As Professor Mary Radford puts it, the College of Law was “just a toddler” when she joined the faculty in 1984. She’s survived many of the growing pains, and now, retiring after 36 years of dedication to the institution she watched grow, she finally has the chance to look back and reflect on her time.
Becoming a lawyer wasn’t always what Radford envisioned as her future career, but teaching was. When she was a child, she would set up a blackboard and lead lessons for her sisters. She taught at two high schools after college before realizing she wanted more of a challenge. Radford then studied for both the LSAT and GMAT, putting the question of whether she chose law school or business school in the hands of a standardized test.
“This will tell me which one I should go to,” she remembers. “Well, there was a one-point difference in my test scores, but my friend convinced me I’d like law school better.”
After earning her J.D. from Emory Law School in 1981, Radford practiced for a few years before she was ready to get back to her passion. She knew it’d be a risk taking a chance on the College of Law, which had been established only two years prior, but the opportunity to be in an intellectually challenging classroom persuaded her.
“I was hired because nobody in the current faculty wanted to teach Wills, Trusts & Estates,” Radford joked. “There was one professor teaching it, and my interview consisted of him standing in the door saying, ‘will you teach wills?’ I said ‘yes’, and he said, ‘okay, great’.”
Even though it’s a subject matter that was tossed to Radford without much choice, she enjoys it. “It’s people law,” she explains, saying it’s rooted in examining human nature and family dynamics. That is the same reason she likes teaching Law & the Elderly, and has based much of her scholarship around these topics.
“If you teach the same course for as long as I have, you think you know everything,” she said. “But inevitably, every semester, somebody trips me up and I have to rethink, and that’s good, it keeps me going.”

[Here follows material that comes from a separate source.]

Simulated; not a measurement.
{"material": "amorphous Al₀.₆Ti₀.₄O₁.₇ on GaSb", "family": "amorphous insulators on silicon, germanium and other cubic channels", "design": {"channel": "GaSb", "host": "Al", "guest": "Ti", "share": 0.4, "nitrogen": 0}, "what": "one cell of amorphous Al₀.₆Ti₀.₄O₁.₇", "formula": "Al26Ti17O73", "method": "Quenched from the melt with the learned potential PET-MAD, which also gave the vibrations, and relaxed with its cell in r²SCAN (our DFT code). The gap with vibrations is from one snapshot, so its difference from the gap at rest is noisy. A gap is at Γ. It passes over one filled level for every 20 anions, and up to as many empty ones that are spread over fewer than ten atoms. The optical permittivity is from r²SCAN in VASP.", "check_against_measurements": {"summary": "This method failed its check, against internal photoemission from one group on 12 channels and photoemission from seven groups on silicon. Between channels, a change in the insulator's conduction edge over the channel's valence edge was 0.68 eV off (root mean square), where 0.5 was allowed and predicting no change gives 0.70. A change of insulator was 0.69 eV off for electrons, against 0.64, and 0.87 for holes, against 0.92. Without silica, both were about twice as far off as predicting no change. Against internal photoemission, the conduction edges of insulators other than silica lay 0.5 eV too low on silicon, on average, and 0.5 eV too high on germanium. Barriers for holes were 0.7 eV too high on average, and Al₂O₃'s and HfO₂'s on silicon 0.9 to 2.3 eV too high. Nine of the alloy channels weren't compared, SiGe among them. The channel's gap, which the barrier for electrons subtracts, is unchecked, as are the density, the permittivity and the bonds.", "properties": {}}, "caveats": ["By our own rule, a cell is partly crystallised if its cations' strongest Bragg peak is over half a perfect crystal's. Glassy ones have 0.15 to 0.4 of it, and some lie between.", "The hybrid's gaps of these glasses can miss those of real films by about 2 eV either way. Silica's is 9.9 eV against a measured 8.9 (Afanas'ev and Stesmans, 2000)."], "quench_ps": 14.1, "partly_crystallised": false, "density_g_cm3": 3.106, "optical_permittivity_zz": 3.375, "gap_ev": {"r2scan": 3.431, "hse06": 4.732, "dielectric_dependent_pbe0": 5.95, "dielectric_dependent_pbe0_with_vibrations": 5.627}, "cations": {"Al": {"anions_around": 4.5, "median_bond_angstrom": 1.796}, "Ti": {"anions_around": 5.294, "median_bond_angstrom": 1.927}}, "largest_force_left_ev_angstrom": 0.017, "structure_from_learned_potential": {"lattice_angstrom": [[11.317, 0.0, 0.0], [0.0, 11.317, 0.0], [0.0, 0.0, 11.317]], "sites_fractional": [["O", 0.1983, 0.7243, 0.8209], ["Al", 0.6053, 0.9244, 0.5563], ["O", 0.214, 0.5514, 0.1048], ["O", 0.9097, 0.4454, 0.7256], ["Al", 0.8072, 0.4653, 0.6096], ["O", 0.4474, 0.5926, 0.245], ["Ti", 0.0584, 0.9612, 0.0913], ["Ti", 0.3657, 0.8613, 0.0964], ["Ti", 0.5747, 0.8038, 0.8495], ["O", 0.9475, 0.1988, 0.3848], ["O", 0.0646, 0.2584, 0.8096], ["Al", 0.0676, 0.7752, 0.8862], ["O", 0.1689, 0.1739, 0.4202], ["Ti", 0.5522, 0.0629, 0.0059], ["O", 0.6546, 0.0832, 0.8871], ["Ti", 0.49, 0.2869, 0.127], ["Al", 0.4343, 0.9041, 0.3735], ["Al", 0.5201, 0.2686, 0.3849], ["O", 0.4155, 0.1495, 0.044], ["Ti", 0.1055, 0.701, 0.198], ["O", 0.3688, 0.2445, 0.4227], ["O", 0.8535, 0.9975, 0.709], ["O", 0.6264, 0.5016, 0.4387], ["O", 0.7006, 0.8382, 0.9527], ["O", 0.0262, 0.0587, 0.2327], ["Ti", 0.6422, 0.0699, 0.2898], ["O", 0.1006, 0.0815, 0.6478], ["O", 0.7906, 0.9583, 0.2996], ["Ti", 0.9569, 0.9466, 0.3412], ["O", 0.478, 0.9207, 0.9687], ["O", 0.6312, 0.3946, 0.8909], ["Ti", 0.9361, 0.5207, 0.88], ["O", 0.069, 0.298, 0.5669], ["O", 0.0185, 0.783, 0.6198], ["O", 0.4975, 0.1535, 0.2633], ["O", 0.071, 0.7913, 0.0374], ["O", 0.3907, 0.7068, 0.0092], ["Al", 0.663, 0.6583, 0.493], ["Ti", 0.2465, 0.1258, 0.0053], ["O", 0.2659, 0.7573, 0.1805], ["O", 0.5553, 0.3074, 0.5351], ["Al", 0.6791, 0.233, 0.5948], ["Al", 0.2406, 0.2881, 0.5117], ["O", 0.7936, 0.7637, 0.1755], ["Al", 0.9799, 0.439, 0.2302], ["Al", 0.302, 0.1316, 0.3359], ["Ti", 0.2477, 0.4419, 0.9917], ["O", 0.4562, 0.8545, 0.5252], ["O", 0.0551, 0.8527, 0.241], ["O", 0.8479, 0.4139, 0.301], ["O", 0.9942, 0.6559, 0.8144], ["Al", 0.8249, 0.2932, 0.3864], ["O", 0.0601, 0.4483, 0.9511], ["O", 0.6884, 0.5397, 0.155], ["Al", 0.0301, 0.2783, 0.9724], ["Al", 0.94, 0.6945, 0.5146], ["O", 0.451, 0.4619, 0.6974], ["O", 0.9076, 0.7825, 0.392], ["O", 0.6536, 0.6905, 0.3379], ["O", 0.7049, 0.8169, 0.5023], ["Al", 0.4148, 0.7334, 0.615], ["Al", 0.0435, 0.3678, 0.7006], ["O", 0.6226, 0.2327, 0.0544], ["Al", 0.7587, 0.8039, 0.342], ["Al", 0.5784, 0.5011, 0.7955], ["O", 0.6503, 0.0756, 0.5931], ["O", 0.0123, 0.3086, 0.1403], ["O", 0.8329, 0.5851, 0.9734], ["O", 0.2026, 0.2874, 0.9877], ["O", 0.0755, 0.1117, 0.0137], ["O", 0.5282, 0.636, 0.5736], ["Ti", 0.1284, 0.6524, 0.6737], ["O", 0.6685, 0.4722, 0.6721], ["Al", 0.8177, 0.6154, 0.1234], ["Al", 0.0402, 0.15, 0.5091], ["O", 0.2641, 0.4445, 0.5154], ["O", 0.9665, 0.5862, 0.1768], ["O", 0.596, 0.6475, 0.8426], ["O", 0.9883, 0.9956, 0.4866], ["O", 0.3118, 0.9871, 0.3683], ["Al", 0.2973, 0.4385, 0.6854], ["O", 0.1501, 0.6306, 0.3296], ["Al", 0.71, 0.0467, 0.7404], ["Al", 0.1475, 0.5103, 0.4288], ["O", 0.9018, 0.9608, 0.0465], ["Al", 0.3365, 0.6752, 0.8654], ["O", 0.3959, 0.3983, 0.061], ["Al", 0.1805, 0.1713, 0.7483], ["O", 0.2401, 0.9677, 0.0748], ["O", 0.6498, 0.0099, 0.1296], ["O", 0.7993, 0.3245, 0.5379], ["O", 0.0971, 0.3976, 0.329], ["Ti", 0.0808, 0.2199, 0.2611], ["O", 0.6919, 0.2044, 0.3674], ["O", 0.5335, 0.3703, 0.266], ["Ti", 0.9971, 0.9474, 0.6785], ["O", 0.4594, 0.8722, 0.2199], ["O", 0.8113, 0.6088, 0.5439], ["O", 0.0472, 0.5804, 0.5298], ["O", 0.0443, 0.9126, 0.823], ["Ti", 0.7186, 0.2667, 0.9053], ["O", 0.6213, 0.8995, 0.7231], ["O", 0.7268, 0.2175, 0.7427], ["Al", 0.5468, 0.4671, 0.5692], ["O", 0.3151, 0.5175, 0.8624], ["O", 0.264, 0.097, 0.8538], ["Al", 0.3454, 0.6266, 0.1417], ["O", 0.422, 0.7641, 0.7688], ["O", 0.2733, 0.277, 0.671], ["O", 0.5741, 0.9787, 0.3976], ["Ti", 0.7664, 0.894, 0.0831], ["O", 0.1479, 0.4873, 0.7135], ["O", 0.2703, 0.6726, 0.6063], ["Ti", 0.5923, 0.539, 0.2763], ["O", 0.8683, 0.301, 0.9437], ["O", 0.231, 0.186, 0.2056]]}, "structure_after_r2scan": {"lattice_angstrom": [[11.287, 0.061, -0.056], [0.061, 11.125, -0.082], [-0.056, -0.082, 11.426]], "sites_fractional": [["O", 0.1978, 0.7218, 0.8208], ["Al", 0.604, 0.9285, 0.555], ["O", 0.2034, 0.5547, 0.0994], ["O", 0.9089, 0.4455, 0.726], ["Al", 0.8078, 0.466, 0.6093], ["O", 0.4497, 0.5973, 0.2487], ["Ti", 0.0616, 0.9556, 0.0943], ["Ti", 0.3687, 0.8477, 0.1012], ["Ti", 0.5757, 0.8083, 0.848], ["O", 0.9474, 0.1947, 0.3853], ["O", 0.0677, 0.2578, 0.8116], ["Al", 0.0689, 0.7785, 0.8855], ["O", 0.1714, 0.1706, 0.4204], ["Ti", 0.547, 0.0648, 0.0058], ["O", 0.6479, 0.0878, 0.8871], ["Ti", 0.4847, 0.2986, 0.1259], ["Al", 0.4372, 0.8996, 0.3702], ["Al", 0.5207, 0.2677, 0.3855], ["O", 0.4131, 0.161, 0.041], ["Ti", 0.1134, 0.6923, 0.1967], ["O", 0.3718, 0.2388, 0.4266], ["O", 0.8516, 1.0, 0.7089], ["O", 0.6275, 0.5024, 0.4394], ["O", 0.7049, 0.843, 0.9476], ["O", 0.0313, 0.0568, 0.2334], ["Ti", 0.6388, 0.0695, 0.2864], ["O", 0.1033, 0.0791, 0.6471], ["O", 0.7905, 0.9625, 0.3001], ["Ti", 0.959, 0.9474, 0.3395], ["O", 0.4783, 0.9193, 0.9696], ["O", 0.6283, 0.3981, 0.8922], ["Ti", 0.9318, 0.5272, 0.8775], ["O", 0.0698, 0.2963, 0.5688], ["O", 0.0173, 0.7837, 0.6201], ["O", 0.4921, 0.1526, 0.2595], ["O", 0.0747, 0.79, 0.0356], ["O", 0.3936, 0.6948, 0.0065], ["Al", 0.6638, 0.6615, 0.4924], ["Ti", 0.2468, 0.1197, 0.0058], ["O", 0.2737, 0.7449, 0.1788], ["O", 0.5549, 0.3101, 0.5346], ["Al", 0.6777, 0.2378, 0.6001], ["Al", 0.2446, 0.2832, 0.5157], ["O", 0.7899, 0.7651, 0.1747], ["Al", 0.9756, 0.4377, 0.2341], ["Al", 0.3066, 0.1287, 0.3332], ["Ti", 0.2309, 0.4455, 0.9829], ["O", 0.4555, 0.8584, 0.5241], ["O", 0.0566, 0.8481, 0.2387], ["O", 0.8457, 0.4132, 0.3058], ["O", 0.9899, 0.6614, 0.814], ["Al", 0.8235, 0.2907, 0.3888], ["O", 0.0563, 0.4488, 0.9478], ["O", 0.687, 0.5366, 0.1542], ["Al", 0.0279, 0.2734, 0.9746], ["Al", 0.9388, 0.6961, 0.5128], ["O", 0.4522, 0.4666, 0.6959], ["O", 0.9079, 0.7816, 0.3894], ["O", 0.6555, 0.6923, 0.3387], ["O", 0.7068, 0.8211, 0.5019], ["Al", 0.4142, 0.7384, 0.6152], ["Al", 0.0434, 0.3663, 0.7021], ["O", 0.6185, 0.2417, 0.0583], ["Al", 0.7587, 0.8074, 0.3417], ["Al", 0.5799, 0.5024, 0.7931], ["O", 0.6478, 0.0797, 0.5945], ["O", 0.0121, 0.3086, 0.1413], ["O", 0.8291, 0.5888, 0.9731], ["O", 0.2049, 0.2879, 0.9923], ["O", 0.0775, 0.1107, 0.0146], ["O", 0.5297, 0.6407, 0.5732], ["Ti", 0.1283, 0.6543, 0.6718], ["O", 0.6694, 0.4709, 0.6716], ["Al", 0.8151, 0.6142, 0.1234], ["Al", 0.0425, 0.1477, 0.508], ["O", 0.2649, 0.442, 0.5182], ["O", 0.9643, 0.5838, 0.1768], ["O", 0.5993, 0.6504, 0.8409], ["O", 0.9916, 0.9914, 0.4858], ["O", 0.3114, 0.9799, 0.3574], ["Al", 0.2988, 0.4378, 0.6912], ["O", 0.1537, 0.6265, 0.3303], ["Al", 0.7067, 0.0492, 0.7412], ["Al", 0.1489, 0.508, 0.4308], ["O", 0.9038, 0.9612, 0.0503], ["Al", 0.3385, 0.6732, 0.8626], ["O", 0.3914, 0.43, 0.073], ["Al", 0.1835, 0.1676, 0.7503], ["O", 0.2448, 0.9637, 0.077], ["O", 0.6496, 0.0133, 0.1263], ["O", 0.7996, 0.3214, 0.5396], ["O", 0.0947, 0.3951, 0.3312], ["Ti", 0.0833, 0.2199, 0.2624], ["O", 0.6878, 0.2068, 0.3633], ["O", 0.5274, 0.3715, 0.2684], ["Ti", 0.9966, 0.9494, 0.6799], ["O", 0.4699, 0.8649, 0.2191], ["O", 0.8116, 0.6103, 0.5454], ["O", 0.0469, 0.5801, 0.5282], ["O", 0.0468, 0.9173, 0.823], ["Ti", 0.7149, 0.2667, 0.9092], ["O", 0.6187, 0.9029, 0.7213], ["O", 0.7252, 0.2205, 0.7464], ["Al", 0.5462, 0.4714, 0.568], ["O", 0.3123, 0.5116, 0.8569], ["O", 0.2661, 0.0912, 0.8551], ["Al", 0.3562, 0.5963, 0.1298], ["O", 0.4208, 0.7656, 0.7688], ["O", 0.2762, 0.2739, 0.6748], ["O", 0.5732, 0.9811, 0.3971], ["Ti", 0.7669, 0.8954, 0.081], ["O", 0.1466, 0.4878, 0.7121], ["O", 0.2694, 0.6764, 0.6066], ["Ti", 0.5943, 0.5404, 0.2781], ["O", 0.8667, 0.2928, 0.9472], ["O", 0.2326, 0.1878, 0.2078]]}, "run_times": ["r²SCAN and HSE06 on the channel's crystal in our DFT code (8 atoms): 64 s on 16 vCPUs (AMD EPYC).", "melt, quench and vibrations of the glass with PET-MAD, 6 runs (116 atoms): 2,642 to 3,675 s each on 4 vCPUs (AMD EPYC).", "r²SCAN relaxation of the glass in our DFT code, 6 runs (116 atoms): 158 to 396 s each on 16 vCPUs (AMD EPYC, Intel Xeon).", "levels of the glass in our DFT code, once with HSE06 and twice with dielectric-dependent PBE0, 6 runs (116 atoms): 231 to 496 s each on 16 vCPUs (AMD EPYC, Intel Xeon).", "melt and quench of the insulator on the channel with PET-MAD, 10 runs (270 atoms): 803 to 1,779 s each on 16 vCPUs (AMD EPYC, Intel Xeon).", "r²SCAN relaxation of the stack in our DFT code, 10 runs (270 atoms): 273 to 785 s each on 16 vCPUs (AMD EPYC, Intel Xeon)."]}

Over the course of her extensive career, there are a few things that stand out. Radford was the reporter for a group of lawyers who wrote reforms for Georgia’s probate code, guardianship code and trust code, which the state legislature adopted. She was also honored with not only being an elected member of, but becoming the first academic president of the American College of Trust and Estate Counsel.

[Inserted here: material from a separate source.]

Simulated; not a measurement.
{"formula": "Cu2Ga2Se3S", "space_group": "C2", "property": "core-level shift in X-ray photoemission", "of": {"line": "Cu 2p", "reference": "copper, in space group 225"}, "method": {"name": "r²SCAN without spin–orbit coupling, with a core electron taken out of one atom in a supercell of 48 atoms, and the valence electrons relaxed (ΔSCF). Our own script subtracts the reference crystal's result", "program": "VASP 6.6.1, with our DFT code and pydefect 0.10.1 for a charged supercell's images", "known_error": "In our tests on 31 lines of mostly covalent crystals with a gap and no oxygen or halogen, it missed the measured shifts by 0.3 eV on average, usually too high, and by about 0.9 in diamond, AlN and ZnS, while in ionic oxides most shifts were about 1 eV too high."}, "notes": ["The hole leaves the supercell charged. The screening part includes a correction of +0.23 eV for its periodic images, with the electrons' permittivity of 8.8 to 9.0 that our DFT code gives in r²SCAN.", "Counted from the valence band's top, as the known error's measurements of such crystals are too, a shift tells as much of that top as of the atom's charge. Counted from the Fermi level, as most spectra are, the line would lie higher by up to that top's real distance from the conduction band. The top is r²SCAN's, whose error differs between kinds of state, so a small shift between two crystals with unlike tops may be the functional's.", "A positive shift is a higher binding energy than the reference's. The initial-state part is from the level's depth in the ground state, and the screening part is positive where the hole is screened less well than in the reference. Satellites, vibrations and surfaces are left out.", "The level's depth is from the crystal's own cell, and the screening part from two runs of the supercell with the same settings, with the hole and without. There the hole's atom is a species of its own, and the others may have softer PAW files.", "The reference was calculated at its measured structure.", "The remaining notes are on the crystal's structure and ground state.", "r²SCAN puts Cu's and Ag's filled d levels too high, so such a compound's gap is typically 0.6 to 1.1 eV too narrow, and can close."], "structure": {"cell": {"a": 12.236, "b": 5.542, "c": 5.526, "beta": 116.53}, "sites": [["Cu", "4c", 0.1177, 0, 0.8518], ["Ga", "4c", 0.1232, 0.4804, 0.3787], ["Se", "2a", 0, 0.7396, 0], ["Se", "4c", 0.2502, 0.735, 0.7568], ["S", "2b", 0, 0.2409, 0.5]], "relaxed_in": "r²SCAN", "starting_structure": "a calculated one from the Open Quantum Materials Database"}, "values": {"binding_energy_from_the_valence_band_top_eV": 932.39, "binding_energy_shift_eV": -0.31, "initial_state_part_eV": -1.35, "screening_part_eV": 1.04, "counted_from": "the valence band's top", "reference_counted_from": "the Fermi level"}, "ground_state": {"method": "r²SCAN", "program": "our DFT code", "energy_above_hull_meV_per_atom": 4, "magnetic_order": "none"}, "run_times": {"this_property": ["Our DFT code, r²SCAN DFPT permittivity and Born charges with their ground state (8 atoms, 200 k-points, further k-points of its own for the field's response): 97 s on 16 vCPUs (AMD EPYC).", "pydefect, image-charge correction: 1 s on 4 vCPUs (Intel Xeon).", "Its runs, timed or not, include those on its reference."]}}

But one of the more impactful experiences for her was representing a man on death row for nearly 25 years before he was executed, with whom she had been connected by the Georgia Resource Center. She has fond memories of getting to know someone most of society had rejected.
“He committed an awful crime, no question about that, but absent a gun, alcohol and drugs, this was just an ordinary kid,” she said. “I wish I could convey that to people. Everybody is a human with human weaknesses, but a lot of human strengths too. We can’t just dismiss them.”

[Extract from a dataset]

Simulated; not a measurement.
{"formula": "Y2ScMgO", "space_group": "P4/mmm", "property": "surface energy and work function", "of": {"face": "(0 0 1)", "terminations": ["ScMg, with Y2O at 2.22 Å beneath it as cut", "Y2O, with ScMg at 2.22 Å beneath it as cut"]}, "method": {"name": "r²SCAN on a slab", "program": "dft", "known_error": "In our r²SCAN tests, work functions were 0.2 eV too low on average and up to 0.7 (37 faces of 16 crystals), and five elements' mean surface energies within 21% of measurement; compounds' are untested."}, "notes": ["The surface stress is rough: in our test on one face of a metal, it went from 0.8 to 1.9 N/m with the mesh and the thickness.", "The cut breaks 16.9 Y–Mg (3.30 Å), 16.9 Y–Sc (3.30 Å) and 4.2 Sc–O (2.22 Å) bonds per nm², for the two new faces together.", "The slab's two sides differ, so its energy and stress are their means, and any pair of numbers is in the order of the terminations.", "The slab is bare and stoichiometric. A learned potential (PET-OMat) chose its cut and starting positions, from which r²SCAN relaxed it, with its middle held. A reconstruction may have been missed, and no other thickness was tried."], "structure": {"cell": {"a": 4.87, "c": 4.442}, "sites": [["Y", "2e", 0, 0.5, 0.5], ["Sc", "1a", 0, 0, 0], ["Mg", "1c", 0.5, 0.5, 0], ["O", "1b", 0, 0, 0.5]], "relaxed_in": "r²SCAN", "starting_structure": "a calculated one from the Alexandria database", "slab": {"atoms": 20, "thickness_A": 17.8, "surface_cell": {"a": 4.87, "b": 4.87, "gamma": 90.0}}}, "values": {"mean_surface_energy_J_per_m2": 1.14, "work_function_eV": [2.88, 3.0], "mean_tensile_surface_stress_averaged_over_directions_N_per_m": 1.4, "outer_atoms_move_out_from_slab_middle_A": [{"Sc": -0.14, "Mg": -0.08}, {"Y": 0.02, "O": -0.05}]}, "ground_state": {"method": "r²SCAN", "program": "dft", "energy_above_hull_meV_per_atom": 35, "magnetic_order": "none"}, "run_times": {"this_property": ["The learned potential PET-OMat, first guess at the structure, which DFT may not use (5 atoms): 6 s on 4 vCPUs (Intel Xeon).", "The learned potential PET-OMat, screening and relaxations of candidate slabs, 3 runs (at most 112 atoms): from 37 s (1 face) to 3.8 min (12 faces) on 16 vCPUs (AMD EPYC), summing to 5.3 min.", "r²SCAN relaxation in a fixed cell, 4 runs (cell with vacuum): from 15 s (15 atoms, 72 k-points, 4 steps) to 2.4 min (25 atoms, 54 k-points, 5 steps) on 16 vCPUs, summing to 4.0 min.", "r²SCAN single point, 5 runs: from 16 s (20 atoms, 144 k-points, cell with vacuum) to 2.2 min (50 atoms, 56 k-points, cell with vacuum) on 16 vCPUs, summing to 4.2 min.", "r²SCAN single point, 3 runs (5 atoms): from 22 s (2,184 k-points) to 34 s (1,976 k-points) on 4 vCPUs (Intel Xeon), summing to 78 s.", "Together these used 3.7 vCPU-hours.", "These runs were for 4 cuts of its faces together."]}}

Radford’s ability to create these influential relationships is confirmation that she was “born to teach.” Speaking like a proud mother, she also remains extremely humble when reminded she’s taught some of the legal profession’s brightest people.
“I just feel so privileged to have watched these people grow as lawyers, judges, partners in law firms and corporate executives,” she said. “Who could ask for more?”
Fortunately, Radford’s presence at Georgia State Law won’t be completely missed, as she will be back teaching the basic Wills course in the Spring semester and hopes to use the College of Law as a base from which to continue writing her treatises on Georgia trust law, probate law and guardianship law.
“It has been a phenomenal experience to take something from practically ground zero to being one of the most highly respected law schools in the nation,” Radford says, crediting the faculty. “They’re scholars, but they’re teachers first.”